Friday, December 21, 2007

First It Was Senator "Flip Flop"...




...now it's Governor "See Saw." (thanks to VB at Fox 25 for the inspiration!)

That's the media buzz here in Boston as
the painfully-Clintoneque "definition of 'saw'" video is re-played again and again. And with the Boston Herald's endorsement today of John McCain, the local press is gleefully noting that both of Gov. Romney's hometown papers have declined to endorse him.

There is definitely a "spurned lover" quality to the GOP anger against Romney here in Massachusetts. If Romney had wanted to be governor, he probably could have served two terms. Instead he governed like a guy running for president and left the folks back home feeling jilted.

This is mostly a local story, but the problem for Romney is that "local" includes New Hampshire GOP primary voters. On the other hand, the Boston media has been beating Mitt senseless for at least a year, and he's still leading handily in New Hampshire.

Jim Geraghty at National Review has the completely reasonable Romney rebuttal here. And in fact, this criticism of Romney is fundamentally unfair. Just as Mrs. Bill Clinton has NOT "seen an middle class struggling to pay for health care," despite her daily statements to the contrary, we all know what she means. Mitt Romney's dad was an MLK supporter, he did march in King-inspired marches (perhaps a march with King himself) and, as Geraghty pointed out, MLK said George Romney would make a great president. But the Massachusetts media is so vociferously, personally anti-Mitt that they don't care. The fact that the super-intellectual, nuance-admiring editors at the Boston Globe-Democrat can make a front page story out of a figure of speech reveals their intellectual dishonesty.

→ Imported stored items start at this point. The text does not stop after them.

Computed values

Calculations on the (001) surface of Zr4Ge3Si5 (I-4m2) with r2SCAN yield a surface energy of 1.26 J/m2.
With r2SCAN+rVV10, we obtain for RbF (P6_3/mmc) a shear elastic modulus of 14 GPa and an E-modulus of 36 GPa. Experimentally, RbF (Fm-3m) has a shear modulus of 12.7 GPa (single crystal, Voigt-Reuss-Hill average of single-crystal constants). Experimentally, RbF (NaCl structure, Fm-3m) has a Young's modulus of 33.35 GPa (polycrystal, 298 K, Voigt-Reuss-Hill average of single-crystal constants, from single-crystal elastic constants).
With HSE06, we obtain for Sr2CuGa2As3 (P-6m2) a calculated VBM–CBM gap of 0.28 eV.
With r2SCAN, we obtain for GaSbTe (Pnma) a total magnetic moment per atom of 0.00 μ_B/atom.
Calculations on ZnReSbO7 (P-3) with HSE06 yield a calculated VBM–CBM gap of 4.34 eV.
Calculations on CsZn4(BO3)3 (P2/c) with r2SCAN yield a shear elastic modulus of 27 GPa and an E-modulus of 72 GPa.
Calculations on the (11-20) surface of Mn2Ni3In (P-3m1) with r2SCAN yield a surface energy of 1.60 J/m2.
With r2SCAN, we obtain for Nd2Ni2In (Immm) a shear elastic modulus of 27 GPa and an E-modulus of 72 GPa.
With r2SCAN+U, we obtain for TiV2MoO10 (P2_1) an average volume per atom of 15.3 Å³/atom.
Calculations on RbNbO3 (Pm-3m) with r2SCAN+rVV10 yield a total magnetic moment per atom of 0.00 μ_B/atom.
Calculations on the (130) surface of BaZr4N6 (Cmcm) with r2SCAN yield a surface energy of 1.09 J/m2.
With r2SCAN, we obtain for PdAu6Tl (I4/mmm) a bulk modulus B0 of 133 GPa.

I've always said that Mitt Romney is not a New England Republican, and he'll always play better on the road than at home. I fully expect him to lose Massachusetts on February 5th--assuming there's a contested primary and a serious non-Huck opponent.

But if the "see vs. saw" video gets wide play across the country, it could be a defining moment (pardon the pun) for his candidacy.